You can head to these magnificent monuments to nature’s power and beauty in high summer and feel winter closing in all around you.
These are eerie places, yet all the more arresting because of it. Often the only colour will be the brightly coloured ski jackets of a tour group – and that’s OK, this is ‘wonders of the world’ territory. And to view them becomes a pressing engagement: like glaciers everywhere, they’re in danger of melting, seemingly before our very eyes. Indeed, having advanced through the mid-1980s to the mid-1990s, they then went into retreat again.
Somewhere in the region of 140 glaciers flow from the Southern Alps, but these two are the rock stars (sorry), great grey tongues of frozen ice and snow that have cascaded down the river valleys. Ironically, as glaciers go, their pace is actually fierce – about 10 times that of glaciers in the Swiss Alps, at anywhere between one to five metres a day. Nowhere else do glaciers come so close to the coast: few things are so visually captivating.
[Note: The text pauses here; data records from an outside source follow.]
Q: What does ML-r2SCAN give for a dilute solid solution of sulfur in alpha-tungsten?
A: The ΔH_sol (elemental solute reference) is 2.77 eV.

Task: estimate the ML-r2SCAN result for a neutral oxygen vacancy defect (Vac(O)) in orthorhombic rubidium ruthenate (Rb2RuO4) (Pnma, no. 62) (in the oxygen-rich limit).
Answer: formation enthalpy 2.13 eV

Q: What does ML-r2SCAN give for the (151) surface of Ge13S3 (Cmcm)?
A: The ionization potential is 4.89 eV.

Q: What does ML-r2SCAN give for tetragonal Sr2Pd7YAs3 (I-4m2, no. 119)?
A: The plasma energy is 2.97 eV.

Task: estimate the ML-r²SCAN+rVV10 result for the (11-20) surface of K6Zn2Ga2Te3S5 (P-62m).
Answer: surface energy σ 0.39 J/m²

Task: estimate the ML-r2SCAN result for trigonal VMoP2 (P-3m1, no. 164).
Answer: shear modulus 129 GPa

Task: estimate the ML-r2SCAN result for beta-MnTe2O5.
Answer: optical dielectric constant calculated with r2SCAN 4.47

Task: estimate the ML-r2SCAN result for the a-SiO2/a-HfO2 heterostructure with a ternary oxide interlayer of 75 cation% Ac and 25 cation% B (remark: a learned potential made the glass; this method failed a lab check; the HfO2 is largely crystalline).
Answer: ΔV_T -0.541 V

Q: What does ML-HSE06+SOC give for the In0.8125Ga0.1875As0.875Sb0.125–InxGa1−xAs (x = 0.875) heterointerface, (110) orientation, at the in-plane lattice constant of GaSb (remark: this method failed a lab check)?
A: The CBO (In0.875Ga0.125As − In0.8125Ga0.1875As0.875Sb0.125) is -0.05 eV.

Task: estimate the ML-r2SCAN result for a Ba3Hf electrode on Al2O3 (remark: a learned potential made the glass).
Answer: unrelaxed W_sep 2.52 J/m²

Q: What does ML-r2SCAN give for V dissolved in Pd at 500 K?
A: The segregation free energy at grain boundaries (ΔF_seg) is -0.10 eV.

Task: estimate the ML-HSE06 result for trigonal PrFe3(BO3)4 (P3m1, no. 156).
Answer: optical permittivity ε_opt 3.91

Which one to visit? The obvious answer is both. Franz probably pips in on the picturesque front, Fox you can get much closer to it. You can almost smell the ice.
That said, they need your utmost respect – people have died here, trying to get the ultimate selfie. Stay at Franz Josef village and if you’re feeling flush, opt for a heli tour and hover above them to get a real perspective, or land on the ice and be truly wowed.
Whatever way you view them, these are almost like prehistoric creatures, with full, slightly intimidating personalities. Just when you thought the West Coast had got as weird as it could, here be glaciers.